SHOW ME ONE JEW....

who said Jesus is the Messiah
who didn't lack creativity.

When Felix was the age of 12 in 1821 , Beethoven heard him play and was astounded. By the age of 14 Felix had composed 12 string symphonies and completed his first complete symphony by the age of 15 leaving Queen Victoria to pronounce him the greatest musical genius since Mozart.

It is noteworthy that this greatest classical composer of the early 19th century, also reknown as the greatest Jewish classical composer in all of history, composed the music for the greatest christmas  carol about the birth of the Messiah in Bethlehem  as the Hebrew Scriptures predict (Micah 5:2). Mendelsohn's cantada was adopted as the music for the Christmas carol, "Hark the Herald Angels Sing".

As grandson of the famed Jewish philosopher and founder of the ‘haskala’ (the Jewish enlightenment) Moses Mendelssohn, Felix refused to bow to antisemitism by dropping his Jewish family name to adopt the name bartholdy in order to assimilate. he was rather scorned as a jew by the antisemitic wagner and his music was later banned by Hitler. inspired by the life of Rabbi Saul of Tarsus - that is ‘Paul the Apostle’, a fellow Jew who first opposed belief in Jesus but then followed Jesus as Messiah. Mendelssohn composed his famous ‘St Paul’s oratio’ relating his own life as a Jew to Paul’s. from his Hebrides overture to ‘Hark the Herald angels sing’, this very Jewish musical genius Mendelssohn suffered no lack of creativity.

Felix Mendelssohn

Yes, it is an undeniable fact that the music for the greatest Christmas carol about the birth of the Messiah in Bethlehem was composed by a Jew who believed him to be the Messiah based on the Hebrew Scriptures.

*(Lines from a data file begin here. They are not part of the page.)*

crystal & symmetry & system & theory & remark & result & expt. \\
\hline
AlCuSTe(010) slab & Cc, monoclinic & 15.9 Å slab & N12 & - & ionization energy 4.99 eV & - \\
Cr$_{5}$V & Cmmm, orthorhombic & neutral vacancy on the Cr sublattice ($\mathrm{v_{Cr}}$) (next to 8 Cr), 24-atom supercell, V-rich conditions & optB88-vdW & doubtful: it includes the strain energy of another functional's geometry & E$_{f}$ 3.09 eV & - \\
CdPb$_{2}$S$_{3}$(001) slab & Cmcm, orthorhombic & 8.7 Å slab & HSE12 & - & EA 3.04 eV & - \\
L12 CuAu$_{3}$ & - & Al-for-Cu substitution ($\mathrm{Al_{Cu}}$), substitution level 1/8 & SCAN+rVV10 & - & DOS near E$_{F}$ (about ±0.4 eV) 0.299 states/eV per atom & - \\
Ru$_{3}$V(10-10) slab & P6$_{3}$/mmc, hexagonal & 4.7 Å slab & HSE06 & doubtful: it includes the strain energy of another functional's geometry & surface energy per unit area 2.61 J m-2 & - \\
Zn$_{2}$Hg$_{2}$STe$_{3}$ & Cm, monoclinic & neutral Te-on-Hg antisite ($\mathrm{Te_{Hg}}$) (next to 2 S and 2 Te), supercell size: 32 atoms, reference: pure elements & GGA-PBEsol & - & E$_{f}$ 1.41 eV & - \\
InPdPtY(110) slab & F-43m, cubic & 9.5 Å slab & HSE06 & - & DOS near E$_{F}$ (about ±0.2 eV) 0.416 states/eV per atom & - \\
Na4LiI5 & Immm & neutral I vacancy (site 3 of 3), 50-atom cell & PBEsol+D3 & - & net spin magnetisation per cell 1 Bohr magnetons; largest single-site spin moment (m$_{max}$) 0.012 Bohr magnetons & - \\
LuAgSn & P63mc & (11-20) surface, 9.2 Å film & r2SCAN+SOC & - & DOS near E$_{F}$ (about ±0.2 eV) 0.181 states/eV per atom & - \\
In$_{2}$ZnMg$_{5}$ & C2/m, monoclinic & neutral Zn-on-In antisite ($\mathrm{Zn_{In}}$), simulation box of 32 atoms & HSE06 & - & DOS near E$_{F}$ (about ±0.4 eV) 0.339 states/eV per atom & - \\
FeMnGe(010) slab & Pmmn, orthorhombic & 5.7 Å slab & HSE12s & doubtful: it includes the strain energy of another functional's geometry & surface energy per unit area 0.98 J m-2 & - \\
Mn$_{3}$Zr$_{3}$Ge$_{2}$Si(10-10) slab & P-62m, hexagonal & 11.3 Å slab & r²SCAN & - & DOS near E$_{F}$ (about ±0.2 eV) 0.604 states/eV per atom; spin polarisation in the vicinity of the Fermi level 2.33 %; largest single-site spin moment (m$_{max}$) 3.833 Bohr magnetons & - \\
CuAuBa$_{2}$(110) slab & Fm-3m, cubic & 8.2 Å slab & r²SCAN & doubtful & DOS near E$_{F}$ (about ±0.2 eV) 1.004 states/eV per atom & - \\
Sr2Cu6As5 & I4/mmm & neutral Cu-on-As antisite (site 2 of 3), 26-atom cell, from the pure elements & PET-MAD-S 1.6 (machine-learned potential) & - & E$_{f}$ 1.14 eV & - \\
RhNiCu2 & C2/m & (010) surface, 3.8 Å film & HSE06 & - & net magnetization 0.49 μB per atom & - \\
Ta2V3Ni & R-3m & Nb substituting for Ta, 1 in 8 & BEEF-vdW & doubtful: it includes the strain energy of another functional's geometry & substitutional energy 0.15 eV & - \\
Sc2HfZn6 & P6/mmm & neutral Sc-on-Zn antisite, 27-atom cell, from the pure elements & AM05 & doubtful: it includes the strain energy of another functional's geometry & E$_{f}$ 1.24 eV & - \\
Ru$_{2}$MgGe$_{2}$ & P4/mbm, tetragonal & neutral Mg-on-Ru antisite ($\mathrm{Mg_{Ru}}$), supercell size: 30 atoms, reference: pure elements & GGA-PBEsol & - & E$_{f}$ 1.15 eV & - \\
CoRb$_{2}$I$_{4}$ & P2$_{1}$/m, monoclinic & neutral interstitial I ($\mathrm{I_{i}}$), simulation box of 28 atoms & HSE06 & doubtful & calculated width of the largest electronic gap close to E$_{F}$ 1.773 eV & - \\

"AND YOU BETHLEHEM EPHRATAH, TOO LITTLE TO BE AMONG THE CLANS OF JUDAH - FROM YOU ONE SHALL GO FORTH FOR ME TO BE RULER IN ISRAEL. HIS GOINGS FORTH ARE FROM LONG AGO, FROM THE DAYS OF ETERNITY."

MICAH 5:2

וְאַתָּ֞ה בֵּֽית־לֶ֣חֶם אֶפְרָ֗תָה צָעִיר֙ לִֽהְיוֹת֙ בְּאַלְפֵ֣י יְהוּדָ֔ה מִמְּךָ֙ לִ֣י יֵצֵ֔א לִֽהְי֥וֹת מוֹשֵׁ֖ל בְּיִשְׂרָאֵ֑ל וּמוֹצָאֹתָ֥יו מִקֶּ֖דֶם מִימֵ֥י עוֹלָֽם׃

מיכה ה:א

The ancient rabbinic sources Targum Yonatan and Targum Palestine as well as Rabbi David Kimchi all confirmed this passage speaks of the King Messiah.